The Lieb-Liniger Hamiltonian describes N bosons on a ring, interacting with a repulsive Dirac delta function potential. This is a 1D interacting quantum many-body problem. It can be solved using the Bethe ansatz technique. Roughly speaking, the eigenfunctions of the N-particle Hamiltonian consist of linear combinations of plane waves, with momenta k_n and coefficients a_...; ... the boundary conditions on the wavefunction translate into a set of N non-linear equations for the k's, (U is the strength of the potential; lambda are integers; different choices of lambda lead to different eigenfunctions)

k_m - lambda_m = sum_n arctan (U/(k_m-k_n))/(pi) .

These are identical to the force-balance equations for a set of N classical particles in 1D with positions k_m, attached to anchors at integer positions lambda_m with harmonic springs (or pendula), and repelling each other with forces arctan (U/(k_m-k_m))/(pi). For the case of a repulsive potential (positive U), the equations can easily be solved by simulating the mechanical system with suitable damping!

Thus:

The problem of finding an eigenstate of an interacting 1D quantum system with short-range interactions
is equivalent to
the problem of finding the ground state of an interacting 1D classical system with long-range interactions.

How to play

Suggestions to try out

  1. The applet starts with all the anchors (Bethe quantum numbers, lambda_n) set to zero. This gives the wavevectors for the ground state of the quantum system. Now, press the > key to move one anchor to the right, so that one of the lambda's is now 1. The balls adjust to find a new equilibrium; their new positions represent the Bethe wavevectors in the first excited state of the quantum system.
  2. Press the Left key and the > key repeatedly to move all anchors to the right, so that all the lambda's are equal to 1. This leads to an equilibrium configuration that is identical to the one with all lambda's equal to 0, except that everything is shifted to the right by 1 unit. You have found an excited state of the quantum system that is identical to the ground state, except for an extra factor of exp(2*pi*i*x).

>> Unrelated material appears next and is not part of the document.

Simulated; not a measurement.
{"film": "amorphous In–Ga–Zn oxide (In:Ga:Zn = 5:1:6)", "defect": "an oxygen vacancy", "series": "Oxygen vacancies in amorphous In–Ga–Zn oxide (In:Ga:Zn = 5:1:6), from site to site", "method": "Plane-wave PAW DFT in our DFT code, at the one k-point (¼, ¼, ¼) and at the film's own fixed lattice. r²SCAN found the structures, with the middle of a smooth cutoff at 330 eV in the searches and then at 540 eV. HSE06, DD-PBE0 and HISS are single points at those structures, at 510 eV. DD-PBE0 has 1/ε∞ = 0.256 of exact exchange, by the film's calculated ε∞, and HISS is a double range-separated hybrid. An even number of electrons was relaxed without spin, and then tested for a lower magnetic state in r²SCAN, but in the hybrids only at saddles with a narrow gap. \"HSE06, relaxed\" is no single point, but has each structure converged again in HSE06. At each charge DFT relaxed starting structures about the site, and for a full shell that stayed there a learned potential proposed more. The lowest form at the site was taken, which needn't be the lowest in the cell. Where hops were searched, it then settled, step by step, into any lower minimum that it reaches, with its electrons kept, over less than 0.2 eV or before any hop, and values are for the settled form unless they say otherwise. A vacancy lies at that O site of the perfect film which is left over when all O are matched to those by the least movement, so it can move while trapped electrons stay on some of the same metals. An ionised one often settles at another site, and its main level then includes that move. Annealing, which wasn't done, would let an ionised one find lower sites and the glass close up further about it, and so raise its levels. A hop moves an O or H by over 1.5 Å to another site, or changes what an H is bonded to. It keeps any trapped electrons all the way, and in r²SCAN has a barrier back of at least 0.15 eV. Its barrier is r²SCAN's highest saddle over the start, with no zero-point energy or correction for images. Where it has several, another may be higher in a hybrid or with its zero-point energy, and so slower. Its end may fall further. A single hop may be undone, so these aren't the activation energies of diffusion. Climbing-image nudged elastic bands (NEBs) ran towards the likeliest neighbouring minima. A saddle was sought at each hump, and any that converged was relaxed down both sides, until saddles, or NEBs with no hump, joined the two ends. The lowest hops found are given, with each sort of end in turn. Rates are from harmonic transition-state theory with quantum modes, times Skodje and Truhlar's tunnelling factor for a parabolic barrier. A prefactor is the rate over exp(−barrier/kT), so it includes the zero-point energy, which the barrier leaves out. Every method's rate has r²SCAN's prefactor, in which any other mode within 15 cm⁻¹ of zero counts as 15. The modes are the whole cell's, at the lower cutoff. Structures and charges are r²SCAN's. In, Ga and Zn count as bonded to O within 2.65, 2.35 and 2.5 Å, and to H within 2.45, 2.2 and 2.25. A bond to O is broken or made if it passes that by 0.15 Å on both sides. Coordinates are in Å from the O, the vacant site, the H or the middle of two H.", "film's_making": "The film is modelled by 7 cubic, periodic and stoichiometric cells of 162 atoms, with no surface and no hydrogen of their own. A learned potential cooled each from a melt, at 10 K/ps from 1,900 to 700 K, at no pressure. 1 more of this film's cells was dropped for beginning to crystallise. r²SCAN relaxed the cells to zero pressure, though a cube keeps a shear stress of about 1 GPa, and aged them: it put a vacancy (neutral, and +2) or a proton at each O, or a hydride beside each metal atom, relaxed, undid that and relaxed again, and kept any form that was over 0.04 eV lower with no O–O or metal–metal bond. A wider search can still find lower ones. A sputtered or ALD film isn't made so, and its structure may differ.", "known_errors": "At 34 sites r²SCAN's search was repeated with twice the effort and another seed. Of their 50 lowest barriers, 37 stayed within 0.05 eV. The rest moved by a median of 24%, and three several-fold, mostly as the defect began in another form. At the full cutoff and with opposite finite differences, 12 hops' r²SCAN prefactors moved by 0.08 of a decade (root mean square; 20%), but the harmonic approximation itself wasn't tested. Converged again in cells eight times as large, in r²SCAN at the lower cutoff, 61 barriers moved by 0.10 eV (root mean square; 12% of their mean), and most where the defect rearranges the film widely. Nine more had saddles whose filled level lay over r²SCAN's conduction edge or within 0.3 eV of it, and at least four of those ionised. Even with their electrons kept at the defect, the nine fell by 25% on average (17% in HSE06 at those structures), and two by over 75%. At the same structures, 31 r²SCAN barriers differed in VASP by 0.05 eV (root mean square; 6%). Against the RPA at the same structures, 36 barriers of defects with H were on average 12% lower in r²SCAN, and 7 to 8% in HSE06 and DD-PBE0, while HISS's scattered by 12%. For 24 of bare vacancies, the root mean square difference was 5% in HSE06 and DD-PBE0, 10% in r²SCAN and 14% in HISS.", "lab_check": "We found no measured barrier or rate that is known to be this defect's, so these values are unchecked. Models of films' anneals and transistors' drift that were built on like calculations have missed their tests against measurements.", "cell": {"atoms": "In30 Ga6 Zn36 O90", "side_Å": 12.78, "film's_density_g/cm³": 6.14}, "site": "cell 5, site 156 (Zn4), an O that was chosen at random, apart from its cell's others", "charges": [{"charge": "+2", "start": {"vacant_O_site_in_the_perfect_film": {"its_metals_(and_how_many_O_each_has)": "Zn at 1.95 Å (4 O), Zn at 2.01 Å (5 O), Zn at 2.04 Å (4 O), Zn at 2.07 Å (4 O)", "Bader_charge_e": -1.29, "electron's_potential_energy_over_the_mean_at_O_eV": 0.22}}, "search": "13 relaxations at neighbouring places, 23 NEBs and 23 saddles", "hops": [{"hop": "the vacancy moves", "saddles_on_the_way": 1, "film's_change": {"furthest_move": "O by 1.98 Å", "move_over_0.5_Å": "2 O and 3 Zn", "bonds_broken": "1 In–O and 3 Zn–O", "bonds_made": "3 Zn–O"}, "saddle": {"its_unstable_mode_moves_most": "O", "moving_O's_metals": "Zn at 1.91 Å (4 O), Zn at 1.96 Å (5 O), Zn at 1.99 Å (5 O)", "atoms_within_3.5_Å_of_the_moving_O_xyz": "O 0.00 0.00 0.00; Zn 1.65 0.75 -0.62; Zn -1.57 -1.16 0.10; Zn -1.03 1.68 0.30; O 1.09 2.36 0.47; Zn 0.22 -0.64 2.63; O -1.64 -0.85 2.12; O -1.66 -1.62 -1.84; In 0.20 -1.09 -2.75; O -2.94 0.32 -0.38; O 1.95 0.08 -2.50; Zn 0.68 -3.26 -0.30; O -1.04 -3.14 0.62; O 1.53 -2.51 -1.84", "imaginary_wavenumber_cm⁻¹": 121}, "end": {"metals_about_the_emptied_site": "InZn3"}, "end_over_the_start_eV": {"r²SCAN": -0.53, "HSE06": -0.6, "DD-PBE0": -0.59, "HISS": -0.58, "HSE06, relaxed": -0.59}, "barrier_eV": {"r²SCAN": 0.31, "HSE06": 0.27, "DD-PBE0": 0.27, "HISS": 0.29, "HSE06, relaxed": 0.27}, "barrier's_range_across_methods": {"eV": 0.05, "percent_of_their_mean": 16}, "zero-point_change_eV": 0.0, "rates": {"100 °C": {"prefactor_THz": 10.0, "log10_of_the_rate_per_second": {"r²SCAN": 8.8, "HSE06": 9.4, "DD-PBE0": 9.3, "HISS": 9.1, "HSE06, relaxed": 9.3}, "range_in_decades": 0.6}, "250 °C": {"prefactor_THz": 10.0, "log10_of_the_rate_per_second": {"r²SCAN": 10.0, "HSE06": 10.5, "DD-PBE0": 10.4, "HISS": 10.2, "HSE06, relaxed": 10.4}, "range_in_decades": 0.4}, "400 °C": {"prefactor_THz": 11.0, "log10_of_the_rate_per_second": {"r²SCAN": 10.7, "HSE06": 11.0, "DD-PBE0": 11.0, "HISS": 10.9, "HSE06, relaxed": 11.0}, "range_in_decades": 0.3}}}, {"hop": "the vacancy moves", "saddles_on_the_way": 2, "film's_change": {"furthest_move": "O by 2.59 Å", "move_over_0.5_Å": "4 O and 4 Zn", "bonds_broken": "2 In–O, 1 Ga–O and 3 Zn–O", "bonds_made": "6 Zn–O"}, "saddle": {"its_unstable_mode_moves_most": "O", "moving_O's_metals": "Zn at 1.85 Å (4 O), Zn at 1.88 Å (5 O), Zn at 1.93 Å (4 O)", "atoms_within_3.5_Å_of_the_moving_O_xyz": "O 0.00 0.00 0.00; Zn 1.11 -0.58 1.36; Zn -1.09 -0.66 -1.38; Zn -0.57 1.81 -0.38; O -0.71 1.37 -2.31; O -0.79 -2.69 -0.65; O 0.14 -2.07 2.16; O 1.23 2.70 -0.93; O 1.57 0.75 2.64; In -1.66 -2.43 1.25; O -2.24 2.25 0.50; Zn 1.14 1.71 -2.57; Zn 0.92 -2.80 -1.65; O -3.09 0.03 -1.56", "imaginary_wavenumber_cm⁻¹": 53}, "end": {"metals_about_the_emptied_site": "InZn3"}, "end_over_the_start_eV": {"r²SCAN": 0.1, "HSE06": 0.19, "DD-PBE0": 0.19, "HISS": 0.34, "HSE06, relaxed": 0.18}, "barrier_eV": {"r²SCAN": 1.05, "HSE06": 1.13, "DD-PBE0": 1.13, "HISS": 1.18, "HSE06, relaxed": 1.12}, "barrier's_range_across_methods": {"eV": 0.13, "percent_of_their_mean": 12}, "zero-point_change_eV": -0.03, "rates": {"100 °C": {"prefactor_THz": 550.0, "log10_of_the_rate_per_second": {"r²SCAN": 0.6, "HSE06": -0.5, "DD-PBE0": -0.6, "HISS": -1.2, "HSE06, relaxed": -0.4}, "range_in_decades": 1.8}, "250 °C": {"prefactor_THz": 560.0, "log10_of_the_rate_per_second": {"r²SCAN": 4.7, "HSE06": 3.9, "DD-PBE0": 3.8, "HISS": 3.4, "HSE06, relaxed": 4.0}, "range_in_decades": 1.3}, "400 °C": {"prefactor_THz": 570.0, "log10_of_the_rate_per_second": {"r²SCAN": 6.9, "HSE06": 6.3, "DD-PBE0": 6.3, "HISS": 5.9, "HSE06, relaxed": 6.4}, "range_in_decades": 1.0}}}, {"hop": "the vacancy moves", "saddles_on_the_way": 2, "film's_change": {"furthest_move": "O by 3.46 Å", "move_over_0.5_Å": "1 O and 2 Zn", "bonds_broken": "2 In–O and 2 Zn–O", "bonds_made": "3 Zn–O"}, "saddle": {"its_unstable_mode_moves_most": "O", "moving_O's_metals": "Zn at 1.82 Å (3 O), Zn at 1.95 Å (4 O), Zn at 1.97 Å (4 O)", "atoms_within_3.5_Å_of_the_moving_O_xyz": "O 0.00 0.00 0.00; Zn -0.83 1.29 0.98; Zn -0.54 -1.11 -1.51; Zn 1.82 -0.73 -0.17; O 0.98 -2.28 -1.09; O 2.08 -1.05 1.71; O -2.44 -1.32 -0.96; O -2.75 0.84 0.70; In 0.30 -1.83 2.47; Zn -2.82 0.68 -1.46; O 2.88 0.09 -1.54; O -0.18 2.28 2.40; O 0.01 -0.67 -3.34; Zn 0.18 2.64 -2.27", "imaginary_wavenumber_cm⁻¹": 125}, "end": {"metals_about_the_emptied_site": "In2Zn"}, "end_over_the_start_eV": {"r²SCAN": 0.36, "HSE06": 0.39, "DD-PBE0": 0.41, "HISS": 0.57, "HSE06, relaxed": 0.4}, "barrier_eV": {"r²SCAN": 1.2, "HSE06": 1.24, "DD-PBE0": 1.26, "HISS": 1.38, "HSE06, relaxed": 1.25}, "barrier's_range_across_methods": {"eV": 0.18, "percent_of_their_mean": 14}, "zero-point_change_eV": -0.03, "rates": {"100 °C": {"prefactor_THz": 19.0, "log10_of_the_rate_per_second": {"r²SCAN": -3.0, "HSE06": -3.5, "DD-PBE0": -3.8, "HISS": -5.4, "HSE06, relaxed": -3.7}, "range_in_decades": 2.4}, "250 °C": {"prefactor_THz": 17.0, "log10_of_the_rate_per_second": {"r²SCAN": 1.7, "HSE06": 1.3, "DD-PBE0": 1.1, "HISS": -0.1, "HSE06, relaxed": 1.2}, "range_in_decades": 1.7}, "400 °C": {"prefactor_THz": 17.0, "log10_of_the_rate_per_second": {"r²SCAN": 4.2, "HSE06": 3.9, "DD-PBE0": 3.8, "HISS": 2.9, "HSE06, relaxed": 3.8}, "range_in_decades": 1.3}}}]}, {"charge": "0", "start": {"vacant_O_site_in_the_perfect_film": {"its_metals_(and_how_many_O_each_has)": "Zn at 1.95 Å (4 O), Zn at 2.01 Å (5 O), Zn at 2.04 Å (4 O), Zn at 2.07 Å (4 O)", "Bader_charge_e": -1.29, "electron's_potential_energy_over_the_mean_at_O_eV": 0.22}, "trapped_electrons": {"of_the_highest_filled_level": "Zn with 3 O has 15% (and gains 0.45 e), Zn with 3 O has 15% (and gains 0.40 e), Zn with 3 O has 13% (and gains 0.34 e)", "closest_of_those_metals": "Zn–Zn at 2.60 Å, against 3.33 in the perfect film"}}, "search": "14 relaxations at neighbouring places, 14 NEBs and 16 saddles", "ionising": "It can give electrons to the conduction band. In r²SCAN the lowest such way found has its top 0.08 eV over the start. That is only an upper bound, and has no rate, since the band lies well over its true edge at this k-point.", "hops": "None with a converged saddle and its electrons trapped all the way was found within about 3.5 eV, which doesn't show that there is none."}], "note_on_the_runs": "A run of rough relaxations has up to four, with the time of all and the steps of the longest.", "run_times": ["rough r²SCAN relaxations of a search, in our DFT code, 8 runs (161 atoms): 43 to 347 s each on 8 vCPUs (AMD EPYC, Intel Xeon).", "rough r²SCAN bands, with their saddles and descents, in our DFT code, 37 runs (161 atoms): 86 to 1,156 s each on 8 vCPUs (AMD EPYC, Intel Xeon).", "r²SCAN saddle search and single point, in our DFT code, 4 runs (161 atoms): 183 to 342 s each on 8 vCPUs (AMD EPYC, Intel Xeon).", "single points in HSE06, DD-PBE0, HISS, with the search for lower states, in our DFT code (161 atoms): 38 s on one H100.", "HSE06 saddle search and single point, in our DFT code, 3 runs (161 atoms): 26 to 31 s each on one H200.", "r²SCAN relaxation and single point, in our DFT code, 3 runs (161 atoms): 144 to 208 s each on 8 vCPUs (AMD EPYC).", "single points in HSE06, DD-PBE0, HISS, with the search for lower states, in our DFT code, 5 runs (161 atoms): 36 to 58 s each on one H200.", "HSE06 relaxation and single point, in our DFT code, 2 runs (161 atoms): 19 to 20 s each on one H200.", "the whole cell's rough r²SCAN force constants, by finite differences, in our DFT code, 4 runs (161 atoms): 145 to 155 s each on one H200.", "HSE06 relaxation and single point, in our DFT code (161 atoms): 22 s on one H100."]}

The classical system contains only pairwise repulsive forces, so it is translationally invariant. This is a consequence of the Galilean invariance of the quantum problem.
  3. Reload the applet to reset the lambda's to 0.
  4. Free Bose gas: First, turn off the interaction by setting U=0. You will see that all the balls collapse together at the lowest point of the pendulum. Indeed, the ground-state wavefunction of the non-interacting Bose gas is simply a constant, which corresponds to all Bethe wavevectors being zero.
  5. Press the > key to move one anchor. This drags along one ball, but leaves all the others alone. Thus, the first excited state of the system has a single-particle character.
  6. Girardeau gas: Now try making the interaction infinitely strong (U=100000) instead. The slider only goes up to 100, so you will have to click on the box and type in 100000. This corresponds to the Girardeau model of impenetrable, 'hard-core' bosons. In the mechanical analog[ue], the bosons repel each other with forces F=1, thereby keeping each other at arm's length -- that is, at distance 1 unit.
  7. Boson-fermion equivalence: Girardeau showed that the Bose gas with U=infinity is equivalent to a non-interacting Fermi gas, provided that the number of bosons, N, is odd. You can verify this by keeping U=100000 and changing N. For example, when N=5 and all the lambda's are 0, you will find that k=-2,-1,0,1,2. These k's correspond to the lowest 5 single-particle states for non-interacting particles. Hence, instead of condensing into the state with k=0, the bosons pile up to form a "Bose sea", just like fermions forming a Fermi sea!
  8. You can also confirm that the excited states are obtained by making single-particle excitations out of the Bose sea. Indeed, moving one anchor causes its ball to move, but leaves every other ball alone -- I just learnt that from my applet!
  9. Thermodynamic limit: Now for something more complicated. First of all, click and drag inside the picture until the numbers -50 to 50 fit within the top ruler. Now, click and hold the "up" button for N until you have generated N=100 balls. There is now a dense distribution of wavevectors. This corresponds to one of the distributions in Fig. 2 of the Lieb-Liniger paper (page 1611) .
  10. By tuning U up and down, you can see that the distribution becomes wider or narrower, just as Liniger's results showed. If you are observant, you may also notice that the shape of the distribution changes from a top hat at large U to a peaked function at small U (as Liniger showed). Of course, Liniger accomplished the calculation for N=infinity by solving the inhomogeneous Fredholm equation, rather than by simulating N=100 balls as we do here.
  11. Excitation energies: Remember to look at the value of the energy E shown in the lower left corner of the applet.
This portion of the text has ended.